The African Union’s new chair Moussa Faki Mahamat on Wednesday questioned US commitment to fighting terrorism on the continent after it blocked efforts to get UN funding for an anti-jihadist force in the Sahel.
“This is a specific case of a certain number of African states taking the initiative to create a dedicated force to fight terrorism. So, we don’t understand how the United States could hold back or not engage in the fight against terrorism,” Faki said in an interview with AFP.
Faki’s January election as chairperson of the AU commission came days after the inauguration of US President Donald Trump, who has proposed slashing US funding for aid projects and multilateral institutions like the UN.
The former Chadian foreign minister made peace and security his top priority and claimed an early victory when the UN Security Council last month welcomed the deployment of a five-nation African military force to fight jihadists in West Africa’s Sahel region.
Washington has argued that UN authorisation was not necessary because the troops will be operating in the territories of Burkina Faso, Chad, Mali, Mauritania and Niger, the countries that make up the force.

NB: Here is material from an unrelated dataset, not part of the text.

crystal  space group  case  functional  remark  result
4H-SiC  -  complex of a C self-interstitial and a C self-interstitial, 4H polytype, charge +1, spin 1/2, about Cs symmetry, nucleus: C with 4 Si at 1.80 to 1.90 Å, 2.8 Å from the atom with the most spin, mean of 2 alike  PBEsol on HSE06 geometries  -  A_iso(¹³C) 15.6 MHz; dipolar part of the ¹³C hyperfine interaction, (A∥ − A_iso)/2 6.54 MHz; Voronoi atomic spin population ρ 0.060 electrons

However the real issue is seen to be willingness to commit UN funds to the mission and the question of financing still hangs heavily over the so-called G5 force, which will be headquartered in Mali.

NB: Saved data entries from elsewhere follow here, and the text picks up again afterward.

First-principles data

LuAuSe2 in No. 62
functional: r2SCAN+rVV10
crystallographic density Dx: 8.89 g/cm3
E_hull (compound itself excluded from the hull): 78 meV atom⁻¹
cohesive energy: 4.71 eV atom⁻¹

MnVO4 in P-1
functional: PBE
crystallographic density Dx: 4.59 g/cm3
E_hull (compound itself excluded from the hull): 41 meV atom⁻¹
cohesive energy: 5.65 eV atom⁻¹

Ca2FeRhO6 in No. 14
functional: r2SCAN+U
crystallographic density Dx: 4.94 g/cm3
E_hull (compound itself excluded from the hull): 7 meV atom⁻¹
DOS at EF: 0.26 per eV per atom

Ag3SbTe3 in No. 161
functional: r2SCAN+rVV10
crystallographic density Dx: 6.89 g/cm3
cohesive energy: 2.88 eV atom⁻¹

HoAlO3 perovskite
functional: HSE06
crystallographic density Dx: 7.94 g/cm3
E_hull (compound itself excluded from the hull): 3 meV atom⁻¹

LaTb3O6 in No. 146
functional: r2SCAN
crystallographic density Dx: 7.68 g/cm3

NpRh2Ge2 in No. 139
functional: PBE
crystallographic density Dx: 10.90 g/cm3
E_hull (compound itself excluded from the hull): -37 meV atom⁻¹
cohesive energy: 5.37 eV atom⁻¹
DOS at EF: 1.07 per eV per atom

Lu3YMg2Cd2 in P-4m2
functional: r2SCAN
crystallographic density Dx: 7.29 g/cm3
E_hull (compound itself excluded from the hull): 9 meV atom⁻¹
cohesive energy: 3.03 eV atom⁻¹
DOS at EF: 0.84 per eV per atom

La2CuPtO6 in No. 14
functional: r2SCAN
crystallographic density Dx: 8.33 g/cm3
E_hull (compound itself excluded from the hull): 8 meV atom⁻¹
cohesive energy: 5.71 eV atom⁻¹

LiMgNiH6 in No. 216
functional: r2SCAN
crystallographic density Dx: 2.54 g/cm3
cohesive energy: 2.64 eV atom⁻¹
DOS at EF: 0.19 per eV per atom

K2CuCd2O2(CO3)2 in No. 64
functional: r2SCAN
crystallographic density Dx: 4.71 g/cm3
E_hull (compound itself excluded from the hull): 51 meV atom⁻¹
cohesive energy: 4.53 eV atom⁻¹

KFeO2 in Ima2
functional: r2SCAN+U
crystallographic density Dx: 3.29 g/cm3
E_hull (compound itself excluded from the hull): 24 meV atom⁻¹

AcSCl in No. 62
functional: r2SCAN
crystallographic density Dx: 5.94 g/cm3
E_hull (compound itself excluded from the hull): 8 meV atom⁻¹
cohesive energy: 5.28 eV atom⁻¹

KAgTe in No. 187
functional: r2SCAN+rVV10
crystallographic density Dx: 4.83 g/cm3
cohesive energy: 2.92 eV atom⁻¹

YOs2Ga3 in No. 65
functional: r2SCAN
crystallographic density Dx: 11.02 g/cm3
E_hull (compound itself excluded from the hull): 173 meV atom⁻¹
cohesive energy: 5.09 eV atom⁻¹
DOS at EF: 0.52 per eV per atom

KTmS2 in No. 166
functional: HSE06
crystallographic density Dx: 4.49 g/cm3
E_hull (compound itself excluded from the hull): -199 meV atom⁻¹

ThFe2Be2 in No. 69
functional: r2SCAN
crystallographic density Dx: 8.15 g/cm3
cohesive energy: 4.46 eV atom⁻¹
DOS at EF: 0.661 per eV per atom

TiOsIrGa in No. 216
functional: r2SCAN
crystallographic density Dx: 14.68 g/cm3
cohesive energy: 6.42 eV atom⁻¹

HgVO3 in No. 2
functional: r2SCAN+rVV10
crystallographic density Dx: 7.09 g/cm3
E_hull (compound itself excluded from the hull): -22 meV atom⁻¹
cohesive energy: 4.76 eV atom⁻¹

Cs2AgAlC6 in Imm2
functional: r2SCAN
crystallographic density Dx: 2.92 g/cm3
E_hull (compound itself excluded from the hull): 401 meV atom⁻¹
cohesive energy: 5.04 eV atom⁻¹

Ni2Mn3F10 in No. 12
functional: r2SCAN+U
crystallographic density Dx: 4.34 g/cm3

D03-ordered Fe3Co
functional: r2SCAN
crystallographic density Dx: 8.22 g/cm3
E_hull (compound itself excluded from the hull): 17 meV atom⁻¹
cohesive energy: 4.79 eV atom⁻¹
DOS at EF: 0.32 per eV per atom

MnPdAs in No. 129
functional: r2SCAN
crystallographic density Dx: 8.03 g/cm3
cohesive energy: 3.82 eV atom⁻¹
DOS at EF: 0.286 per eV per atom

NaNi2TeO6 in No. 5
functional: r2SCAN+rVV10
crystallographic density Dx: 4.80 g/cm3
E_hull (compound itself excluded from the hull): 31 meV atom⁻¹
cohesive energy: 4.37 eV atom⁻¹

Faced with the possibility that the Trump administration’s budget proposal under debate in the US congress could slash funding to African aid projects or institutions like the AU, Faki urged Washington not to abandon the continent.
“We hope that the new administration will be in step with the current challenges of the world,” Faki said. “In any case, it does not seem opportune for the United States to disengage itself. These are fundamental questions which determine my faith for peace and stability in the world.”

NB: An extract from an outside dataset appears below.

Simulation summary

| formula | space group | functional | result |
|---|---|---|---|
| LiAgF4 | Cmc21 | r2SCAN+rVV10 | net magnetic moment μ 0.00 Bohr magnetons per atom |
| Mg$_4$CdTe$_5$ | P6$_3$/mmc | HSE06+D3 | theoretical E$_{gap}$ 1.06 eV |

Last month the US pushed through a $600m cut in the UN’s budget for peacekeeping operations that will force the drawdown of a long-running peacekeeping mission in Sudan’s troubled Darfur region.
The US is one of the foreign donors that pay for the bulk of the AU’s budget and is a key partner of the body’s AMISOM peacekeeping mission in Somalia.
But the African bloc has already found itself at odds with the Trump administration, particularly on the issue of climate change.
The AU spoke out against Trump’s June announcement that the US would pull out of the Paris climate deal, with deputy AU commission chairperson Thomas Kwesi Quartey calling on Washington to return.